I've simplified the costing a bit, and the attached version actually
undoes all the "suspicious" plan changes in postgres_fdw. It changes one
new plan, but that seems somewhat reasonable, as it pushes sort to the
remote side.

But after looking at the costing function, I have a bunch of additional
comments and questions:


1) I looked at the resources mentioned as sources the formulas came
from, but I've been unable to really match the algorithm to them. The
quicksort paper is particularly "dense", the notation seems to be very
different, and none of the theorems seem like an obvious fit. Would be
good to make the relationship clearer in comments etc.

For the Sedgewick course it's even worse - it's way too extensive to
just point at it and say "We're using ideas from this!" because no one
is going to know which chapter/section to look at. We need to be a bit
more specific about the reference.


2) I'm a bit puzzled by the "heapsort" chunk, actually. How come we need
it now, when we didn't need that before? In a way, the difference in
behavior between heasort and non-heapsort is what triggered the plan
changes ...

FWIW It's quite possible I tweaked the costing incorrectly, but it ends
up choosing the right plans purely by accident.

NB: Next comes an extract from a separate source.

First-principles data

According to r²SCAN, Cu2SnTeSe2 (Imm2) has a formation energy of -0.3 eV/atom.
According to r2SCAN+rVV10, RbHfSe2 (P-3m1) has a formation energy of -1.4 eV/atom.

3) I'm getting a bit skeptical about the various magic coefficients that
are meant to model higher costs with non-uniform distribution. But
consider that we do this, for example:

   tuplesPerPrevGroup = ceil(1.5 * tuplesPerPrevGroup / nGroups);

but then in the next loop we call estimate_num_groups_incremental and
pass this "tweaked" tuplesPerPrevGroup value to it. I'm pretty sure this
may have various strange consequences - we'll calculate the nGroups
based on the inflated value, and we'll calculate tuplesPerPrevGroup from
that again - that seems susceptible to "amplification".

We inflate tuplesPerPrevGroup by 50%, which means we'll get a higher
nGroups estimate in the next loop - but not linearly. An then we'll
calculate the inflated tuplesPerPrevGroup and estimated nGroup ...

That seems pretty dubious, with hard to explain behavior, IMO.

If we want to keep applying these coefficients, we need to do that in a
way that does not affect the subsequent loop like this - we might tweak
the per_tuple_cost formula, for example, not tuplesPerPrevGroup.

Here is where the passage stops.